Postby jiel on 05 Sep 2008, 16:56

This is a really interessant topic, i found it in another DJ forum.


Here’s a very brief overview for 5 hours of basic Club Mixing. If anybody has some additional suggestions or would like to share past experiences (good or bad) please post them. Here we go:

Visit the club before your first performance so you can do some research. When you go, make sure the DJ is playing the same kind of music you are expected to play—some clubs play different music on certain nights. Introduce yourself to the staff and let them know that you will be DJing on a particular night. Try to get as much useful information (about the type of music to play, the crowd, etc...) as you can from them. While you’re there, evaluate the DJ, music played, how the crowd reacted to certain songs and mixing techniques, the club’s equipment, etc….
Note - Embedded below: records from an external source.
Relaxed surfaces of Rb2MgAlGe2 (P-4m2)

Miller indices refer to the conventional cell with roughly a = 4.4 Å, c = 8.9 Å. A slab's termination, or an adsorbate's site, needn't be the most stable one. Unless it was free, the lattice is the bulk crystal's, which may come from another functional.

A (001) slab with O added as an adsorbate (Al2Ge4Mg2ORb4), relaxed in RPBE with the first 8 atoms held:
13
Lattice="4.4367 4.4367 0 -4.4367 4.4367 0 0 0 22.5775" pbc="T T F"
Rb 0 2.218 6.716
Rb 0 6.655 6.716
Ge -2.218 4.437 8.407
Ge 2.218 4.437 8.407
Mg 0 0 10.039
Al -2.218 2.218 10.039
Al 2.218 2.218 10.039
Mg 0 4.437 10.039
Ge 0 2.218 11.654
Ge 0 6.655 11.665
O 0 2.218 13.449
Rb -2.218 4.437 13.463
Rb 2.218 4.437 13.463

After you’ve done your research and properly prepared yourself, you’re now ready to perform. Don’t over prepare by thinking you are only going to play what you’ve prepared in advance. Your set is only a musical map that’s used to take the crowd in certain directions. Therefore, make sure you are ready to react to the crowd and go in different directions with your set. Get to the club earlier and test the equipment. Go through a set while you are testing the equipment.

During the first hour and a half, create a social mood in the club. The people there are socializing with each other and people are still arriving at the club. Rarely will you find people willing to run straight to the floor after walking through the door. Keep this in mind and save your dance music and mixing skills for later in the evening.
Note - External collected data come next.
Relaxed structures from a DFT study of anatase TiO2 with 3 Si for Ti in 8 formula units; one quasi-random cell, stress-free

They can include metastable forms, forms that only their symmetry keeps from distorting, and reference structures, such as a clean host or a free molecule. Many lattices were held, and may come from another functional. Learned potentials proposed many of the starting structures, and made any amorphous part.

A crystal, started in the anatase structure (Ti5Si3O16), relaxed in PBEsol with the lattice free:
{"group": "P2", "cell": {"a": 5.191, "b": 5.198, "c": 9.14, "beta": 90.24}, "sites": [["O", "2e", 0.01, 0.9923, 0.7888], ["O", "2e", 0.0109, 0.5145, 0.7207], ["O", "2e", 0.2523, 0.2569, 0.4542], ["O", "2e", 0.2532, 0.7515, 0.5616], ["O", "2e", 0.2597, 0.7488, 0.9567], ["O", "2e", 0.2597, 0.2684, 0.032], ["O", "2e", 0.4936, 0.9927, 0.7207], ["O", "2e", 0.4947, 0.5155, 0.8015], ["Si", "1c", 0.5, 0.5128, 0], ["Si", "2e", 0.2548, 0.7513, 0.7594], ["Ti", "1a", 0, 0.0066, 0], ["Ti", "1b", 0, 0.5086, 0.5], ["Ti", "1d", 0.5, 0.9996, 0.5], ["Ti", "2e", 0.2495, 0.2556, 0.2434]]}

A crystal, started in the anatase structure (Ti5Si3O16), relaxed in r2SCAN+rVV10 with the lattice free:
{"group": "P2", "cell": {"a": 5.184, "b": 5.192, "c": 9.101, "beta": 90.31}, "sites": [["O", "2e", 0.0106, 0.9918, 0.7881], ["O", "2e", 0.0114, 0.5152, 0.7219], ["O", "2e", 0.2521, 0.2564, 0.4545], ["O", "2e", 0.2534, 0.7511, 0.5615], ["O", "2e", 0.2603, 0.269, 0.0309], ["O", "2e", 0.2604, 0.748, 0.9574], ["O", "2e", 0.4928, 0.9926, 0.7219], ["O", "2e", 0.4939, 0.5166, 0.801], ["Si", "1c", 0.5, 0.5124, 0], ["Si", "2e", 0.2546, 0.7518, 0.7596], ["Ti", "1a", 0, 0.0045, 0], ["Ti", "1b", 0, 0.5086, 0.5], ["Ti", "1d", 0.5, 0.9987, 0.5], ["Ti", "2e", 0.2504, 0.2568, 0.2428]]}

A crystal, started in the anatase structure (Ti5Si3O16), relaxed in LDA with the lattice free:
{"group": "P2", "cell": {"a": 5.153, "b": 5.16, "c": 9.07, "beta": 90.21}, "sites": [["O", "2e", 0.01, 0.9924, 0.7883], ["O", "2e", 0.0108, 0.5144, 0.721], ["O", "2e", 0.2523, 0.257, 0.4544], ["O", "2e", 0.2531, 0.7516, 0.5612], ["O", "2e", 0.2596, 0.7488, 0.9571], ["O", "2e", 0.2597, 0.2683, 0.0316], ["O", "2e", 0.4936, 0.9927, 0.7209], ["O", "2e", 0.4946, 0.5153, 0.8009], ["Si", "1c", 0.5, 0.5126, 0], ["Si", "2e", 0.2547, 0.7513, 0.7594], ["Ti", "1a", 0, 0.007, 0], ["Ti", "1b", 0, 0.5088, 0.5], ["Ti", "1d", 0.5, 0.9997, 0.5], ["Ti", "2e", 0.2495, 0.2554, 0.2435]]}
Relaxed structures: MgCoNi2C

In MgCoNi2C, a fraction x of the Co atoms was replaced by Rh. Every composition used one cell of 10 atoms with 2 of these sites, and the atoms and the lattice relaxed.

MgRhNi2C (P4/mmm), relaxed in PBEsol:
{"group": "P4/mmm", "cell": {"a": 3.799, "c": 3.976}, "sites": [["C", "1d", 0.5, 0.5, 0.5], ["Mg", "1a", 0, 0, 0], ["Ni", "2e", 0, 0.5, 0.5], ["Rh", "1c", 0.5, 0.5, 0]]}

For the next half hour, you are still playing music that will not interrupt conversations. Furthermore, people are still arriving at the club. However, you eventually introduce some songs that may interrupt a few conversations by drawing some people to the floor. During this time, you are reading the crowd to see if what you researched is what they like on this particular night. You have to read the crowd because you are not going to get the same group of people every week. See if the music makes their heads and feet move to the beat.

You’ve got your read from the crowd; now it’s time to react. During the next half hour, you will make the transition from social time to dance time. You gradually speed up the tempo like a plane taking off from a runway. The destination you want to be at by the end of this half hour is a full floor.

This is a very important rule to remember, especially if you are probing the crowd with different music to see what the people like. Women will usually hit an empty dance floor faster than men. As a matter of fact, they will drag the men out there even if the men are hesitant or they will dance with each other in some situations. Consequently, look for energetic women who seem to be in the dancing mood.

Once you’ve arrived at your destination—a full floor—it’s now time to unleash your DJ skills and dance music on the crowd. For the next two hours, you will take them on an audio adventure that has the expected and the unexpected. If the club has a recording device (tape deck, cd burner, etc...), record yourself mixing during this two-hour period. If the club doesn’t have one, bring your own recording device. This will allow you to evaluate your performance later.

Consider giving the crowd and yourself a breather (a break) or two so you don’t wear them out and yourself (especially if you are the only DJ) by varying the tempo. This takes them on an emotional roller coaster and makes the audio adventure more suspenseful. You can also use this time to play some request, get the recording device ready for your next set, and go over mentally what songs you plan on playing in your next set. However, be flexible so you can easily react to the crowd.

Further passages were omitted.